There is a song that our two-year-old daughter sings. It consists of her sweetly singing, “God is so much!” over and over again. Her joyful song truly touches my heart because what more can you really say? God is so much. Our daughter knows it, and the apostles knew it. The apostles really knew it at the ascension.
Unlike at the transfiguration a few weeks back, the apostles are no longer confused and silent. They have seen the glory of the resurrected Lord. They have spoken to him and eaten with him. Now, instead of responding in silence as they did at the transfiguration, “They did him homage and then returned to Jerusalem with great joy, and they were continually in the temple praising God” (Luke 24: 52-53). The Paraclete hasn’t even come yet, and already the apostles are brave, emboldened men. Easter has transformed them.

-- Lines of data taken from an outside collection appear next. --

Relaxed structures from a DFT study of Zr on As's site in As2Se3 (C2/m)

They can include metastable forms and reference structures, such as a clean host or a free molecule. Learned potentials proposed many of the starting structures, and made any amorphous part.

A periodic cell (As19Se30Zr, charge -1), relaxed in r2SCAN+rVV10:
50
Lattice="-0.8078 0 9.4708 6.8407 -9.333 0.0162 6.8407 9.333 0.0162" pbc="T T T"
Se 5.158 -1.879 0.23
Se 5.019 -5.634 0.294
Se 5.073 1.838 0.33
Se 5.042 5.648 0.281
Se 11.857 0.075 0.443
As 2.722 1.837 1.112
As 9.468 3.677 1.259
As 9.565 -3.753 1.406
As 9.569 -0.036 1.369
As 2.922 -2.008 1.553
Se 7.117 -3.725 2.641
Se 7.001 -0.008 2.749
Se 6.973 3.753 2.721
Se 7.138 7.449 2.789
Se 7.063 -7.478 2.869
Se 3.707 -3.694 3.22
Se 10.274 -1.855 3.216
Se 3.469 3.786 3.192
Se 3.504 0.01 3.324
Se 10.213 1.873 3.328
As 8 -1.876 4.046
As 8.102 -5.586 4.105
As 7.961 1.884 4.088
As 1.251 0.015 4.174
As 7.646 5.591 4.308
As 4.487 -2.088 4.98
As 5.265 5.638 5.208
As 4.711 -5.714 5.413
As 11.602 -0.019 5.429
As 4.813 1.91 5.411
Se 2.462 -1.879 6.317
Se 9.372 -0.018 6.324
Se 2.533 1.92 6.27
Se 9.358 3.7 6.387
Se 9.243 -3.649 6.531
Se 5.68 -3.776 6.552
Se 5.734 0.098 6.691
Se 5.821 3.824 6.748
Se 5.744 -7.54 6.831
Se 5.81 7.491 6.753
As 3.416 -3.799 8.147
As 10.08 -1.911 8.101
Zr 3.436 0.056 8.086
As 3.3 4.025 8.056
As 10.227 1.803 8.259
Se 7.851 -5.601 9.225
Se 7.843 -1.797 9.242
Se 1.052 -0.016 9.194
Se 7.827 1.893 9.237
Se 7.922 5.62 9.292

A periodic cell (As39Se60Zr, charge -1), relaxed in r2SCAN+rVV10:
100
Lattice="-13.6814 0 -0.0324 -6.0329 9.333 -9.487 -6.0329 -9.333 -9.487" pbc="T T T"
Se -13.904 0.049 -18.645
As -16.216 -0.015 -17.697
Se -11.834 -1.861 -16.284
Se -11.851 1.874 -16.268
Se -18.706 0.004 -16.222
Se -22.283 0.009 -15.852
Se -15.452 -1.862 -15.838
Se -15.449 1.849 -15.768
As -10.845 -3.735 -14.89
As -17.693 -1.867 -14.892
As -10.847 0.003 -14.917
As -10.839 3.756 -14.933
As -17.669 1.86 -14.848
As -21.025 -1.929 -13.747
As -20.997 1.931 -13.738
As -14.078 -3.722 -13.615
As -14.079 -0.015 -13.594
As -14.136 3.65 -13.646
Se -9.558 -5.599 -12.69
Se -16.314 -3.706 -12.655
Se -9.516 -1.843 -12.667
Se -16.326 -0.014 -12.675
Se -9.515 1.876 -12.716
Se -16.363 3.699 -12.671
Se -9.689 5.639 -12.525
Se -19.966 -3.745 -12.369
Se -13.196 5.571 -12.417
Se -20.009 0.026 -12.34
Se -19.947 3.762 -12.324
Se -13.08 -5.534 -12.238
Se -13.065 -1.859 -12.232
Se -13.096 1.834 -12.228
As -8.832 3.955 -10.977
As -15.529 5.597 -10.917
As -8.869 7.405 -10.939
As -8.692 -7.501 -10.778
As -15.525 -5.583 -10.834
As -8.701 -3.775 -10.772
As -15.525 -1.883 -10.805
Zr -8.686 0.048 -10.828
As -15.562 1.865 -10.827
Se -17.881 -5.597 -9.87
Se -17.873 -1.877 -9.862
Se -17.904 1.894 -9.855
Se -17.9 5.615 -9.879
Se -11.082 -7.399 -9.752
Se -11.06 0.006 -9.808
Se -11.102 3.722 -9.798
Se -11.129 7.52 -9.788
Se -10.997 -3.72 -9.703
Se -7.748 -1.903 -9.263
Se -14.663 7.479 -9.268
Se -14.673 -7.48 -9.221
Se -7.826 -5.631 -9.231
Se -14.645 -3.725 -9.201
Se -7.819 1.856 -9.189
Se -14.69 3.742 -9.217
Se -7.913 5.637 -9.239
Se -14.697 0.014 -9.148
As -10.179 1.859 -8.355
As -17.01 -7.488 -8.279
As -17.027 3.746 -8.272
As -17.023 7.505 -8.32
As -10.186 -5.645 -8.167
As -17.016 -3.73 -8.226
As -17.007 -0.007 -8.207
As -10.197 5.607 -8.16
As -9.998 -2.006 -7.929
Se -5.754 -3.735 -6.851
Se -12.675 -5.612 -6.754
Se -5.85 -0.002 -6.768
Se -5.818 3.766 -6.78
Se -12.68 5.61 -6.752
Se -12.602 -1.867 -6.746
Se -12.649 1.865 -6.701
Se -16.257 -1.851 -6.385
Se -16.28 1.865 -6.357
Se -16.236 -5.59 -6.348
Se -9.192 -3.696 -6.302
Se -9.424 3.784 -6.319
Se -16.229 5.608 -6.3
Se -9.368 0.028 -6.223
As -4.817 -1.85 -5.432
As -4.837 1.886 -5.403
As -11.633 3.741 -5.377
As -11.618 0.022 -5.335
As -12.098 -3.733 -5.203
As -8.322 -2.022 -4.463
As -14.494 -3.696 -4.347
As -14.975 -0.008 -4.169
As -15.004 3.724 -4.206
As -8.013 1.87 -4.108
Se -10.384 -1.893 -3.215
Se -3.545 -0.009 -3.226
Se -10.287 1.905 -3.214
Se -13.928 -1.84 -2.79
Se -7.103 0.079 -2.753
Se -13.987 1.839 -2.772
As -9.401 -0.009 -1.438
Se -11.871 0.001 -0.365

A periodic cell (As19Se30Zr, charge +1), relaxed in HSE06:
50
Lattice="-0.8078 0 9.4708 6.8407 -9.333 0.0162 6.8407 9.333 0.0162" pbc="T T T"
Se 5.006 -5.638 0.308
Se 5.1 -1.892 0.305
Se 5.101 1.894 0.3
Se 5.011 5.638 0.303
Se 11.832 0 0.355
As 9.546 -3.683 1.318
As 2.809 -1.885 1.328
As 9.55 0.002 1.335
As 2.809 1.886 1.327
As 9.542 3.685 1.32
Se 7.144 -7.458 2.741
Se 7.061 -3.756 2.683
Se 7.027 -0.002 2.683
Se 7.053 3.754 2.68
Se 7.139 7.457 2.741
Se 10.226 -1.857 3.235
Se 3.482 -0.004 3.247
Se 10.221 1.855 3.232
Se 3.449 -3.75 3.261
Se 3.454 3.745 3.265
As 7.975 -1.872 4.023
As 7.969 1.869 4.019
As 8.051 -5.597 4.102
As 1.24 -0.002 4.07
As 8.046 5.594 4.098
As 4.718 -1.939 5.34
As 4.718 1.938 5.337
As 4.797 -5.631 5.41
As 11.666 0.001 5.445
As 4.794 5.631 5.405
Se 2.528 -1.876 6.33
Se 9.44 0.001 6.333
Se 2.529 1.873 6.328
Se 9.43 -3.71 6.362
Se 9.432 3.711 6.365
Se 5.781 -3.745 6.684
Se 5.71 -0.003 6.665
Se 5.778 3.744 6.682
Se 5.783 -7.48 6.774
Se 5.781 7.481 6.771
Zr 3.4 -0.002 8.099
As 3.366 -3.849 8.191
As 10.188 -1.824 8.176
As 10.188 1.823 8.178
As 3.37 3.846 8.19
Se 7.934 -5.607 9.227
Se 7.889 -1.872 9.202
Se 7.888 1.865 9.201
Se 7.933 5.604 9.223
Se 1.079 -0.001 9.283

A periodic cell (As19Se30Zr, charge -1), relaxed in HSE06:
50
Lattice="-0.8078 0 9.4708 6.8407 -9.333 0.0162 6.8407 9.333 0.0162" pbc="T T T"
Se 5.08 -1.88 0.215
Se 5.075 1.877 0.231
Se 4.969 -5.64 0.256
Se 11.813 0.056 0.325
Se 5.006 5.615 0.301
As 2.77 1.923 1.226
As 9.529 3.696 1.197
As 2.805 -1.889 1.409
As 9.629 -3.53 1.48
As 9.611 -0.101 1.506
Se 6.979 -3.771 2.692
Se 6.962 0.017 2.714
Se 7.187 -7.46 2.828
Se 7.068 3.75 2.787
Se 7.264 7.46 2.794
Se 10.376 -1.83 3.055
Se 3.545 -3.752 3.24
Se 3.601 0 3.242
Se 10.237 1.807 3.287
Se 3.48 3.819 3.332
As 8.067 -5.563 4.132
As 1.386 -0.004 4.128
As 7.987 1.858 4.071
As 7.294 -1.893 4.201
As 8.178 5.587 4.185
As 4.935 -1.91 5.083
As 4.705 1.964 5.31
As 4.771 -5.631 5.364
As 4.692 5.637 5.434
As 11.551 0.012 5.462
Se 2.499 1.882 6.259
Se 9.397 3.728 6.256
Se 9.339 -3.69 6.426
Se 9.341 -0.027 6.389
Se 2.308 -1.834 6.486
Se 5.748 -3.73 6.62
Se 5.651 0.001 6.616
Se 5.751 -7.486 6.723
Se 5.753 3.785 6.653
Se 5.704 7.498 6.772
Zr 3.284 -0.034 8.044
As 3.276 -3.648 8.053
As 10.127 -1.8 8.172
As 10.125 1.848 8.23
As 3.302 3.875 8.233
Se 7.844 1.975 9.14
Se 7.888 -5.697 9.183
Se 7.871 -1.871 9.265
Se 7.892 5.64 9.276
Se 1.034 0.032 9.375

A periodic cell (As19Se30Zr, charge +1), relaxed in DD-RSH-CAM:
50
Lattice="-0.8078 0 9.4708 6.8407 -9.333 0.0162 6.8407 9.333 0.0162" pbc="T T T"
Se 5.013 -5.639 0.304
Se 5.106 -1.891 0.304
Se 5.107 1.894 0.299
Se 5.017 5.638 0.298
Se 11.838 0 0.351
As 9.542 -3.685 1.318
As 2.803 -1.885 1.333
As 9.546 0.001 1.336
As 2.803 1.886 1.332
As 9.538 3.687 1.32
Se 7.152 -7.458 2.746
Se 7.062 -3.756 2.68
Se 7.032 -0.002 2.681
Se 7.055 3.754 2.678
Se 7.148 7.457 2.746
Se 10.231 -1.858 3.241
Se 10.227 1.858 3.237
Se 3.458 -3.752 3.265
Se 3.49 -0.004 3.254
Se 3.463 3.747 3.27
As 7.975 -1.872 4.032
As 7.97 1.87 4.028
As 8.055 -5.594 4.115
As 1.243 -0.002 4.087
As 8.049 5.592 4.112
As 4.713 -1.938 5.327
As 4.712 1.937 5.324
As 4.794 -5.63 5.398
As 11.663 0.001 5.433
As 4.79 5.63 5.393
Se 2.519 -1.875 6.327
Se 9.435 0.001 6.325
Se 2.519 1.872 6.325
Se 9.423 -3.708 6.356
Se 9.425 3.709 6.359
Se 5.773 -3.744 6.686
Se 5.711 -0.003 6.657
Se 5.77 3.742 6.684
Se 5.779 -7.48 6.775
Se 5.777 7.481 6.771
Zr 3.406 -0.002 8.099
As 3.371 -3.843 8.187
As 10.193 -1.825 8.173
As 10.192 1.824 8.176
As 3.375 3.84 8.186
Se 7.928 -5.611 9.23
Se 7.883 -1.871 9.204
Se 7.882 1.863 9.203
Se 7.926 5.607 9.225
Se 1.081 -0.001 9.287

A periodic cell (As19Se30Zr, charge -1), relaxed in DD-RSH-CAM:
50
Lattice="-0.8078 0 9.4708 6.8407 -9.333 0.0162 6.8407 9.333 0.0162" pbc="T T T"
Se 5.081 -1.886 0.233
Se 5.086 1.884 0.239
Se 4.971 -5.622 0.251
Se 11.822 0.049 0.321
Se 5.019 5.625 0.298
As 2.771 1.921 1.25
As 9.52 3.692 1.211
As 2.793 -1.89 1.414
As 9.624 -3.531 1.485
As 9.602 -0.111 1.501
Se 6.98 -3.763 2.672
Se 6.964 0.011 2.702
Se 7.197 -7.461 2.826
Se 7.077 3.754 2.78
Se 7.261 7.461 2.814
Se 10.377 -1.829 3.073
Se 3.546 -3.751 3.24
Se 3.604 0.003 3.247
Se 10.241 1.808 3.279
Se 3.483 3.821 3.317
As 8.066 -5.56 4.132
As 7.989 1.863 4.073
As 7.314 -1.894 4.203
As 1.391 -0.008 4.155
As 8.183 5.593 4.204
As 4.914 -1.905 5.063
As 4.767 -5.633 5.35
As 4.706 1.957 5.304
As 11.553 0.012 5.44
As 4.696 5.635 5.413
Se 2.493 1.89 6.257
Se 9.391 3.733 6.26
Se 9.339 -3.69 6.417
Se 9.339 -0.019 6.38
Se 2.299 -1.826 6.474
Se 5.734 -3.724 6.612
Se 5.642 -0.004 6.608
Se 5.738 -7.483 6.73
Se 5.742 3.779 6.664
Se 5.7 7.497 6.766
Zr 3.292 -0.034 8.04
As 3.292 -3.664 8.065
As 10.144 -1.808 8.173
As 10.123 1.839 8.22
As 3.311 3.872 8.232
Se 7.886 -5.686 9.205
Se 7.834 1.958 9.151
Se 7.875 -1.87 9.261
Se 7.89 5.637 9.276
Se 1.018 0.027 9.378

Has Easter transformed us? Do we realize what it means to have been saved from our sins and to have been made anew? Do we realize what it means to have a God who became man and raised us up as his adopted daughters? Do we continually praise this God who is everything . . . who is so much?
I know I fall short so often. I know I let sleep deprivation and whining and stubborn children get the best of me. I know I use these moments of stress to justify excessive eating or turning to my phone for some fleeting distraction. Even in these moments, I wonder: if I just turned to my prayer book, wouldn’t I feel a hundred times better? Wouldn’t the balm of the words of Sacred Scripture ease my rising tensions? Wouldn’t God’s words embolden me like they did the apostles? I know they would. Oh, but old habits die hard.
Dear Lord, please help your ascension into heaven embolden me to die to myself and live for you alone! Help me to be brave when I face my own vices and failings. Help me to reach out of myself and preach your Gospel message to the people closest to me and to everyone I meet through my words and example. Help me to feel secure in your overwhelming love for me – you who are everything.